We’ve just completed an exhaustive test of several Pentium and Athlon
processors, trying to find the fastest combination of components on which to
run our NTW4 software. Our code is carefully written to run entirely in
memory - once we’re loaded into memory, the hard drive is very seldom
accessed and only then by NT’s internal housekeeping. Our code runs as an NT
Service and performs no video operations of any kind, so video bandwidth
shouldn’t be a factor either. Math operations are almost entirely integer,
not FP. Because of these factors, we believe(d) we are limited only by core
and bus speed… and while we don’t expect speed to scale linearly with core
speed, we expected something.
Our testing showed that above 800MHz core speed there doesn’t appear to be
any benefit to faster cores.
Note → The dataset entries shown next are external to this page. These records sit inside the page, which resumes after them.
First-principles data

r²SCAN run on Cd5S2Se2Te (space group I-4m2) finished: electron effective mass m* = 0.11 mₑ
DFT-LDA run on Ca4BiSe2I (space group I4/mmm) finished: electron effective mass m* = 0.26 mₑ
r²SCAN run on Ba4Sb3AsO14 (space group C2/m) finished: electron effective mass m* = 0.34 mₑ
HISS run on AuSbF6 (space group R-3) finished: electron effective mass m* = 0.60 mₑ
HSE03 run on AgAlTe2 (space group P3m1) finished: electron effective mass m* = 0.22 mₑ
r²SCAN run on NaAg3HfS4 (space group P-43m) finished: electron effective mass m* = 0.34 mₑ
r²SCAN run on AgGeSeF (space group P4/nmm) finished: electron effective mass m* = 0.60 mₑ
SCAN run on Ba2Ag2SeTeH2 (space group P4mm) finished: electron effective mass m* = 0.25 mₑ
GGA-PBEsol run on LiCuGa2O4 (space group P-6m2) finished: electron effective mass m* = 0.36 mₑ
GGA-PBEsol run on Cd5STeSe3 (space group P1) finished: electron effective mass m* = 0.06 mₑ
HSE run on Na6OTe2 (space group P-3m1) finished: electron effective mass m* = 0.22 mₑ
r²SCAN run on B7N2P4As (space group R3m) finished: electron effective mass m* = 0.31 mₑ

Going from 800 to 867 to 900 MHz, which
represents a 13% increase in core speed, we see exactly zero delivered
improvement. Going from 450 to 700 to 800, we do see improvements - but they
level off above 800. Changing the external bus speed (from 100 MHz to 133
MHz) also has no measurable effect.
These NTW4 machines are running very lean. Minimal NT Services are running,
and there’s only two cards in the backplane (AGP video and PCI network).
TaskMan reports only 13 processes, most of them NT’s own, and memory
consumption at idle is under 15MB.
Since we’ve factored out the disk and video, what’s left? Any suggestions?